Tuesday, 26 January 2010

Eliza Jane Tuttle (Adkin) tells her story

In the year of her 90th birthday in 1946, Eliza Jane Tuttle was interviewed for The Winnipeg Tribune. She is pictured daintily drinking tea from a blue Crown Derby cup for Mother’s Day. Her Honiton lace collar was made by one of her daughters, Mrs N McDougall, in Saskatoon, and her gold-rimmed locket held the pictures of two sons, Robert and Walwark, who were killed in the First World War. Her little gold brooch, ‘from my uncle’s shop in Devonshire’, held a lock of a sister’s hair.

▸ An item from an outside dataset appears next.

Neural-network predictions for real and hypothetical materials.

Within an ML model of a dielectric-dependent hybrid with spin–orbit coupling, LaLuO3/SrHfO3 on SrSnO3(001) (remark: this method failed a lab check) is found to have a barrier height for holes going from LaLuO3 to SrHfO3 of 0.93 eV. Within an ML model of a dielectric-dependent hybrid with spin–orbit coupling, the SrTi0.75Sn0.25O3–PbSn0.75Hf0.25O3 heterointerface on BaTiO3(001) (remark: this method failed a lab check) is found to have a barrier height for holes going from SrSn0.25Ti0.75O3 to PbHf0.25Sn0.75O3 of -0.54 eV. LaScO3/BaHf0.5Sn0.5O3 on LaScO3(001) was studied in an ML model of a dielectric-dependent hybrid with spin–orbit coupling (remark: this method failed a lab check), where its barrier height for holes going from LaScO3 to BaHf0.5Sn0.5O3 equals 0.56 eV. Y0.5Bi0.5Al0.5Lu0.5O3/La0.5Y0.5ScO3 on LSAT(001) was studied in an ML model of a dielectric-dependent hybrid with spin–orbit coupling (remark: this method failed a lab check), where its barrier height for holes going from Y0.5Bi0.5Al0.5Lu0.5O3 to La0.5Y0.5ScO3 equals 1.04 eV. Within an ML model of a dielectric-dependent hybrid with spin–orbit coupling, KTaO3/CaZrO3 on KTaO3(001) (remark: this method failed a lab check) is found to have a barrier height for holes going from KTaO3 to CaZrO3 of 0.27 eV. the β-In0.5Al1.5O3–β-Al0.75In0.5Ga0.75O3 heterointerface on β-AlIn0.25Ga0.75O3(−201) was studied in an ML model of a dielectric-dependent hybrid with spin–orbit coupling (remark: this method failed a lab check), where its barrier height for holes going from β-Al1.5In0.5O3 to β-Al0.75In0.5Ga0.75O3 equals -0.35 eV. the calcium stannate–Sr0.5Ba0.5TiO3 heterointerface on K0.5Ag0.5SbO3(001) was studied in an ML model of a dielectric-dependent hybrid with spin–orbit coupling (remark: this method failed a lab check), where its barrier height for holes going from CaSnO3 to Ba0.5Sr0.5TiO3 equals -1.11 eV. Within an ML model of a dielectric-dependent hybrid with spin–orbit coupling, BiAl0.25Sc0.75O3/BaZr0.5Ti0.5O3 on KTaO3(001) (remark: this method failed a lab check) is found to have a barrier height for holes going from BiAl0.25Sc0.75O3 to BaZr0.5Ti0.5O3 of 0.97 eV. the bismuth scandate–Ag0.5K0.5TaO3 heterointerface on Ba0.5Pb0.5Zr0.5Ge0.5O3(001) was studied in an ML model of a dielectric-dependent hybrid with spin–orbit coupling (remark: this method failed a lab check), where its barrier height for holes going from BiScO3 to K0.5Ag0.5TaO3 equals 0.46 eV. LaInO3/YSc0.75In0.25O3 on PbSnO3(001) was studied in an ML model of a dielectric-dependent hybrid with spin–orbit coupling (remark: this method failed a lab check), where its barrier height for holes going from LaInO3 to YSc0.75In0.25O3 equals 0.22 eV. the β-Ga2O3–β-In0.5Al1.5O3 heterointerface on β-AlGaO3(010) was studied in an ML model of a dielectric-dependent hybrid with spin–orbit coupling (remark: this method failed a lab check), where its barrier height for holes going from β-Ga2O3 to β-Al1.5In0.5O3 equals 0.21 eV. β-Al0.25Ga1.75O3/β-Al0.5In0.5GaO3 on β-Al0.25In0.25Ga1.5O3(−201) was studied in an ML model of a dielectric-dependent hybrid with spin–orbit coupling (remark: this method failed a lab check), where its barrier height for holes going from β-Al0.25Ga1.75O3 to β-Al0.5In0.5GaO3 equals -0.34 eV. Within an ML model of a dielectric-dependent hybrid with spin–orbit coupling, the silver niobate–Y0.5Bi0.5Al0.25Sc0.75O3 heterointerface on NaSbO3(001) (remark: this method failed a lab check) is found to have a barrier height for holes going from AgNbO3 to Y0.5Bi0.5Al0.25Sc0.75O3 of -0.12 eV. Within an ML model of a dielectric-dependent hybrid with spin–orbit coupling, the β-Al0.75In0.5Ga0.75O3–β-AlYO3 heterointerface on β-Al0.5In0.5GaO3(001) (remark: this method failed a lab check) is found to have a barrier height for holes going from β-Al0.75In0.5Ga0.75O3 to β-AlYO3 of 0.16 eV. the silver tantalate–Sr0.5Ba0.5ZrO3 heterointerface on LaInO3(001) was studied in an ML model of a dielectric-dependent hybrid with spin–orbit coupling (remark: this method failed a lab check), where its barrier height for holes going from AgTaO3 to Ba0.5Sr0.5ZrO3 equals 0.92 eV. Sr0.5Ca0.5SnO3/K0.5Ag0.5TaO3 on LaSc0.25In0.75O3(001) was studied in an ML model of a dielectric-dependent hybrid with spin–orbit coupling (remark: this method failed a lab check), where its barrier height for holes going from Sr0.5Ca0.5SnO3 to K0.5Ag0.5TaO3 equals -0.76 eV.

It’s easy to imagine Eliza offering the newspaper reporter tea and buttered bread. ‘Have some,’ she urged. ‘My daughter makes wonderful bread. All my four girls learned to bake well.’ The reporter remarked that ‘Little Mrs Tuttle weighs 90 pounds, stands less than five feet, crochets and knits, puts on glasses just to read.' 'I don’t call myself old but I know I really am,' she smiled. Eliza and her husband Thomas came to Canada in 1882. ‘It was his idea,’ she recalled. ‘ He wanted some land. The government gave us a quarter section for $10. Later we got some more, 480 acres in all, near Minnedosa. He just loved the land, but I found it solitary. Later, there were enough of us to have square dances and enjoy ourselves.’

There was a dramatic story of arrival on the prairie. ‘Brandon was the terminus then. My husband left me there and walked over strange land the 23 miles to his brother’s log cabin. He didn’t know the way, of course, and walked far more than that. His feet … were so swollen from the icy water he stumbled into, they had to cut his boots off. Next day they came for me with a pair of horses. There was no bridge at Brandon and we had to ford the river. The tongue came out of the wagon and the water came in. I picked up my skirts but that was no good. I had to get out. I slid along the whiffle tree and they encouraged me by singing, “There’s One More River”.' A year later, in October 1883, she found the chimney of her log home on fire. ‘I could see the house had to go so I set to saving things. I got out the two chests that held our blankets and clothing, and my nice set of blue and gold china. I put my 14-months-old child on the feather bed and covered her up. She stayed outdoors all day long as I kept saving things. I got out the 100-pound bag of flour and the wheat. We didn’t have much furniture. I got it out, except for the stove. It had to stay. By late afternoon, the embers had died down and I set out, carrying the baby, to meet my husband. “You needn’t go any further,” I told him. “There’s no house. It’s burned to the ground.” We went to his sister’s homestead till we could rent a place.'

The Tuttles had eight children. They had a big dairy with 16 cows to milk and they made 50 pounds of butter a week, trading it for sugar and groceries at Rapid City. After her husband’s death, Eliza took turns living with her daughters. Two sons, Robert and Walwork, were killed in the Great War. On the wall of her home was framed a Biblical text – “Let me die the death of the righteous and let my last end be like His. Create in me a clean heart, O God, and renew a right spirit within me.” This was embroidered by Eliza Jane at the age of nine when she was living in Bloomsbury.